Dead Lover is a real celebration of these! There’s wig slips all over the place, you can see that some things are made out of cardboard that shouldn't be, the accents aren't perfect. There's so much inconsistency in Dead Lover! On set, we’d say “Continuity is for losers!” which is typically sacrilege on a film set. But I think if you embrace imperfections, there's such a value in it, because it's not sterile - particularly with AI in culture today. The imperfections and the inconsistencies represent the work’s humanity, and that art is about humanity. 

Instead of seeing those things as bugs that have infested your perfect vision or your ability to make something that will have value to people, you can instead say, no, these are the parts that make it relatable. I love when you watch a movie and you can tell there's some continuity error or there's a weird cut in the middle of a shot where there shouldn't be - but you can tell that they made that decision because it supported the best pieces of the actor’s performance. It’s showing priority in a really sincere way. 
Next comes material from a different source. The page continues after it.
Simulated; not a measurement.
{"formula": "LaAlO3", "space_group": "R-3c", "property": "core-level shift in X-ray photoemission", "of": {"line": "La 3d", "reference": "fcc lanthanum, in space group 225"}, "method": {"name": "r²SCAN without spin–orbit coupling, with a core electron taken out of one atom in a supercell of 80 atoms, and the valence electrons relaxed (ΔSCF). Our own script subtracts the reference crystal's result", "program": "VASP 6.6.1, with our DFT code and pydefect 0.10.1 for a charged supercell's images", "known_error": "We have set no line of La against a measurement, and it may miss by more than other elements' did. In our tests on 16 lines of oxides with a gap, 11 shifts were 0.4 to 1.5 eV above the measured ones, by 1.1 on average, and the others, which were Ti's and those of the narrow-gap Bi₂O₂Se, were up to 0.8 below them."}, "notes": ["The hole leaves the supercell charged. The screening part includes a correction of +0.49 eV for its periodic images, with the electrons' permittivity of 4.4 that our DFT code gives in r²SCAN.", "Counted from the valence band's top, as the known error's measurements of such crystals are too, a shift tells as much of that top as of the atom's charge. Counted from the Fermi level, as most spectra are, the line would lie higher by up to that top's real distance from the conduction band. The top is r²SCAN's, whose error differs between kinds of state, so a small shift between two crystals with unlike tops may be the functional's.", "A real line of La is often split, since a hole can change the filling of the f shell or couple to it, and this gives only one energy for it. The shell needn't screen the hole here as it does in the reference, which can itself shift the line by 1 eV or more. In our tests, a second code's shift was 0.7 eV lower than VASP's for La in LaN, and 1.2 for Ce in CeO₂.", "A positive shift is a higher binding energy than the reference's. The initial-state part is from the level's depth in the ground state, and the screening part is positive where the hole is screened less well than in the reference. Satellites, vibrations and surfaces are left out.", "The level's depth is from the crystal's own cell, and the screening part from two runs of the supercell with the same settings, with the hole and without. There the hole's atom is a species of its own, and the others may have softer PAW files.", "The reference was calculated at its structure as relaxed in r²SCAN.", "The remaining notes are on the crystal's structure and ground state.", "The gap in r²SCAN is typically 20 to 30% too narrow, by our tests."], "values": {"binding_energy_shift_eV": 0.7, "initial_state_part_eV": -3.06, "screening_part_eV": 3.77, "counted_from": "the valence band's top", "reference_counted_from": "the Fermi level"}, "structure": {"cell": {"a": 5.368, "c": 13.11}, "sites": [["La", "6a", 0, 0, 0.25], ["Al", "6b", 0, 0, 0], ["O", "18e", 0.4704, 0, 0.25]], "relaxed_in": "r²SCAN", "starting_structure": "a measured one from the Crystallography Open Database"}, "ground_state": {"method": "r²SCAN", "program": "our DFT code", "energy_above_hull_meV_per_atom": 0, "magnetic_order": "none"}, "notes_on_the_results": {"notes": ["Only the shift is given, since we have no measured line of the reference to set a scale."]}, "run_times": {"this_property": ["Our DFT code, r²SCAN DFPT permittivity and Born charges with their ground state (10 atoms, 108 k-points, 108-point k-mesh for the density and further k-points of its own for the field's response): 36 s on 4 vCPUs (Intel Xeon).", "pydefect, image-charge correction: 2 s on 4 vCPUs (AMD EPYC).", "Its runs, timed or not, include those on its reference."]}}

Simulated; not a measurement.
{"material": "amorphous Mg₀.₈La₀.₂O₁.₁ on 4H-SiC", "family": "amorphous insulators on GaN and silicon carbide", "design": {"channel": "4H-SiC", "host": "Mg", "guest": "La", "share": 0.2, "nitrogen": 0}, "what": "one periodic stack of amorphous Mg₀.₈La₀.₂O₁.₁ and 4H-SiC(0001), with two interfaces", "formula": "La10Mg40C120H24O67Si120", "method": "Quenched from the melt with the learned potential PET-MAD, and partly relaxed in r²SCAN with the channel's inner planes held. The barriers use this stack's line-up, HSE06 edges for the channel, and dielectric-dependent PBE0 edges for the vibrating glass. The channel is two mirrored halves, whose backs are capped with hydrogen and face each other across a gap.", "check_against_measurements": {"summary": "Barriers for holes were compared with 18 photoemission values from three groups, mostly of simple oxides on GaN. A change of insulator within one group's values was 0.63 eV off, against 1.03 eV for predicting no change, but among the metal oxides alone it was hardly better than predicting no change. Barriers for electrons failed the same check (1.6 eV off, no better than no change), and oxynitrides, the interface's own dipole and the other properties are unchecked.", "properties": {"barrier for holes": {"bar": "missed, with an error in a change of 0.63 eV, where 0.5 was allowed and predicting no change gives 1.03", "least_change_taken_as_resolved": "0.65 eV"}}, "failed": {"barrier for electrons": "an error in a change of 1.63 eV, against a bar of 0.50 and 1.60 for predicting no change"}}, "known_limit": "Against 12 measured cases on GaN and SiC, ten of this method's conduction edges were within about 0.8 eV, as often high as low. MgO's was about 3 eV too low, and that of an oxide of Al and Ti 1.5 eV too high. So a change in the barrier for electrons between insulators was no better than predicting none.", "caveats": ["By our own rule, a cell is partly crystallised if its cations' strongest Bragg peak is over half a perfect crystal's. Glassy ones have 0.15 to 0.4 of it, and some lie between.", "The hybrid's gaps of these glasses can miss those of real films by about 2 eV either way. Silica's is 9.9 eV against a measured 8.9 (Afanas'ev and Stesmans, 2000), and MgO's barriers on GaN are 2.3 eV for holes and 0.1 for electrons, against a measured 1.2 and 2.8 (Supardan and colleagues, 2019)."], "why_null": "On GaN, this method put the conduction edge about 3 eV too low for MgO, and 1.5 eV too high for an oxide of Al and Ti, so it gives no barrier for electrons for insulators like those.", "quench_ps": 13.8, "partly_crystallised": false, "strongest_bragg_peak_of_the_cations": 0.196, "barriers_ev": {"electrons": null, "holes": 2.656}, "r2scan_gap_at_one_k_point_ev": 2.03, "largest_force_left_ev_angstrom": 0.064, "structure_from_learned_potential": {"lattice_angstrom": [[9.228, 5.328, 0.0], [-9.228, 5.328, 0.0], [0.0, 0.0, 45.022]], "sites_fractional": [["Si", 0.9976, 0.5052, 0.6081], ["Si", 0.1643, 0.8362, 0.6079], ["Si", 0.9932, 0.9971, 0.6104], ["Si", 0.1626, 0.3389, 0.6096], ["Si", 0.3329, 0.6706, 0.6083], ["Si", 0.3308, 0.1658, 0.6099], ["Si", 0.4933, 0.499, 0.6083], ["Si", 0.6627, 0.8342, 0.6088], ["Si", 0.4975, 0.0016, 0.6073], ["Si", 0.6639, 0.3335, 0.6086], ["Si", 0.827, 0.6661, 0.6094], ["Si", 0.8293, 0.1663, 0.6087], ["C", 0.1651, 0.6689, 0.5946], ["C", 0.3308, 0.0016, 0.5943], ["C", 0.1625, 0.1678, 0.5968], ["C", 0.3293, 0.5014, 0.5945], ["C", 0.4985, 0.8349, 0.5942], ["C", 0.4967, 0.3327, 0.5953], ["C", 0.6626, 0.6668, 0.5951], ["C", 0.8305, 0.0002, 0.5951], ["C", 0.6649, 0.1683, 0.5942], ["C", 0.8302, 0.502, 0.5948], ["C", 0.9946, 0.8325, 0.5953], ["C", 0.9958, 0.3359, 0.5953], ["Si", 0.1664, 0.6669, 0.5526], ["Si", 0.3329, 0.0005, 0.5526], ["Si", 0.1658, 0.1668, 0.5537], ["Si", 0.3325, 0.5, 0.5527], ["Si", 0.4999, 0.8334, 0.5525], ["Si", 0.4992, 0.3329, 0.553], ["Si", 0.6662, 0.6668, 0.5529], ["Si", 0.833, 0.0, 0.553], ["Si", 0.6665, 0.1671, 0.5526], ["Si", 0.8328, 0.5005, 0.5528], ["Si", 0.9987, 0.8332, 0.5531], ["Si", 0.9993, 0.3337, 0.553], ["C", 0.1667, 0.5, 0.5389], ["C", 0.3333, 0.8333, 0.5389], ["C", 0.1667, 1.0, 0.5389], ["C", 0.3333, 0.3333, 0.5389], ["C", 0.5, 0.6667, 0.5389], ["C", 0.5, 0.1667, 0.5389], ["C", 0.6667, 0.5, 0.5389], ["C", 0.8333, 0.8333, 0.5389], ["C", 0.6667, 1.0, 0.5389], ["C", 0.8333, 0.3333, 0.5389], ["C", 0.0, 0.6667, 0.5389], ["C", 0.0, 0.1667, 0.5389], ["Si", 0.1667, 0.5, 0.4968], ["Si", 0.3333, 0.8333, 0.4968], ["Si", 0.1667, 1.0, 0.4968], ["Si", 0.3333, 0.3333, 0.4968], ["Si", 0.5, 0.6667, 0.4968], ["Si", 0.5, 0.1667, 0.4968], ["Si", 0.6667, 0.5, 0.4968], ["Si", 0.8333, 0.8333, 0.4968], ["Si", 0.6667, 1.0, 0.4968], ["Si", 0.8333, 0.3333, 0.4968], ["Si", 0.0, 0.6667, 0.4968], ["Si", 0.0, 0.1667, 0.4968], ["C", 0.1667, 0.6667, 0.4828], ["C", 0.3333, 0.0, 0.4828], ["C", 0.1667, 0.1667, 0.4828], ["C", 0.3333, 0.5, 0.4828], ["C", 0.5, 0.8333, 0.4828], ["C", 0.5, 0.3333, 0.4828], ["C", 0.6667, 0.6667, 0.4828], ["C", 0.8333, 0.0, 0.4828], ["C", 0.6667, 0.1667, 0.4828], ["C", 0.8333, 0.5, 0.4828], ["C", 0.0, 0.8333, 0.4828], ["C", 0.0, 0.3333, 0.4828], ["Si", 0.1667, 0.6667, 0.4409], ["Si", 0.3333, 0.0, 0.4409], ["Si", 0.1667, 0.1667, 0.4409], ["Si", 0.3333, 0.5, 0.4409], ["Si", 0.5, 0.8333, 0.4409], ["Si", 0.5, 0.3333, 0.4409], ["Si", 0.6667, 0.6667, 0.4409], ["Si", 0.8333, 0.0, 0.4409], ["Si", 0.6667, 0.1667, 0.4409], ["Si", 0.8333, 0.5, 0.4409], ["Si", 0.0, 0.8333, 0.4409], ["Si", 0.0, 0.3333, 0.4409], ["C", 1.0, 0.5, 0.4271], ["C", 0.1667, 0.8333, 0.4271], ["C", 0.0, 0.0, 0.4271], ["C", 0.1667, 0.3333, 0.4271], ["C", 0.3333, 0.6667, 0.4271], ["C", 0.3333, 0.1667, 0.4271], ["C", 0.5, 0.5, 0.4271], ["C", 0.6667, 0.8333, 0.4271], ["C", 0.5, 1.0, 0.4271], ["C", 0.6667, 0.3333, 0.4271], ["C", 0.8333, 0.6667, 0.4271], ["C", 0.8333, 0.1667, 0.4271], ["Si", 1.0, 0.5, 0.385], ["Si", 0.1667, 0.8333, 0.385], ["Si", 0.0, 0.0, 0.385], ["Si", 0.1667, 0.3333, 0.385], ["Si", 0.3333, 0.6667, 0.385], ["Si", 0.3333, 0.1667, 0.385], ["Si", 0.5, 0.5, 0.385], ["Si", 0.6667, 0.8333, 0.385], ["Si", 0.5, 1.0, 0.385], ["Si", 0.6667, 0.3333, 0.385], ["Si", 0.8333, 0.6667, 0.385], ["Si", 0.8333, 0.1667, 0.385], ["C", 0.1667, 0.6667, 0.371], ["C", 0.3333, 0.0, 0.371], ["C", 0.1667, 0.1667, 0.371], ["C", 0.3333, 0.5, 0.371], ["C", 0.5, 0.8333, 0.371], ["C", 0.5, 0.3333, 0.371], ["C", 0.6667, 0.6667, 0.371], ["C", 0.8333, 0.0, 0.371], ["C", 0.6667, 0.1667, 0.371], ["C", 0.8333, 0.5, 0.371], ["C", 0.0, 0.8333, 0.371], ["C", 0.0, 0.3333, 0.371], ["H", 0.1667, 0.6667, 0.3472], ["H", 0.3333, 0.0, 0.3472], ["H", 0.1667, 0.1667, 0.3472], ["H", 0.3333, 0.5, 0.3472], ["H", 0.5, 0.8333, 0.3472], ["H", 0.5, 0.3333, 0.3472], ["H", 0.6667, 0.6667, 0.3472], ["H", 0.8333, 0.0, 0.3472], ["H", 0.6667, 0.1667, 0.3472], ["H", 0.8333, 0.5, 0.3472], ["H", 0.0, 0.8333, 0.3472], ["H", 0.0, 0.3333, 0.3472], ["Si", 0.0046, 0.4979, 0.9978], ["Si", 0.1684, 0.8301, 0.9982], ["Si", 0.003, 0.0013, 0.9997], ["Si", 0.1753, 0.3345, 0.0003], ["Si", 0.3361, 0.6629, 0.9992], ["Si", 0.3386, 0.166, 0.9998], ["Si", 0.5114, 0.5017, 0.9998], ["Si", 0.6713, 0.8339, 0.0004], ["Si", 0.5007, 0.9936, 0.0013], ["Si", 0.6718, 0.333, 0.0014], ["Si", 0.8377, 0.6673, 0.9982], ["Si", 0.8342, 0.1636, 0.9995], ["C", 0.1693, 0.6641, 0.0128], ["C", 0.3338, 0.997, 0.0137], ["C", 0.1709, 0.1664, 0.0136], ["C", 0.3404, 0.4998, 0.0136], ["C", 0.5017, 0.8283, 0.0143], ["C", 0.5041, 0.3328, 0.0144], ["C", 0.6741, 0.6684, 0.014], ["C", 0.8368, 0.0001, 0.0142], ["C", 0.6687, 0.1639, 0.0144], ["C", 0.84, 0.5019, 0.0128], ["C", 0.0031, 0.8334, 0.0128], ["C", 0.0042, 0.3325, 0.0129], ["Si", 0.1669, 0.6662, 0.0553], ["Si",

Value Prolificness over Perfection 

I’ve gone long stretches of my career when I didn’t make anything at all because I didn’t feel like I had the “perfect” idea, or I didn’t finish a piece of work because it wasn’t “perfect” yet. The problem with this kind of perfectionistic mindset is that years and years can slip by and you end up missing out on all the lessons you could’ve learned had you just been okay with making art that’s not “perfect” (which is an illusion anyways!) 

I try to encourage myself and others to value prolificness over perfectionism. I think it’s way better to make imperfect stuff often than to get out of practice and isolate while waiting to make something flawless. We become better artists the more we practice and the more we make mistakes!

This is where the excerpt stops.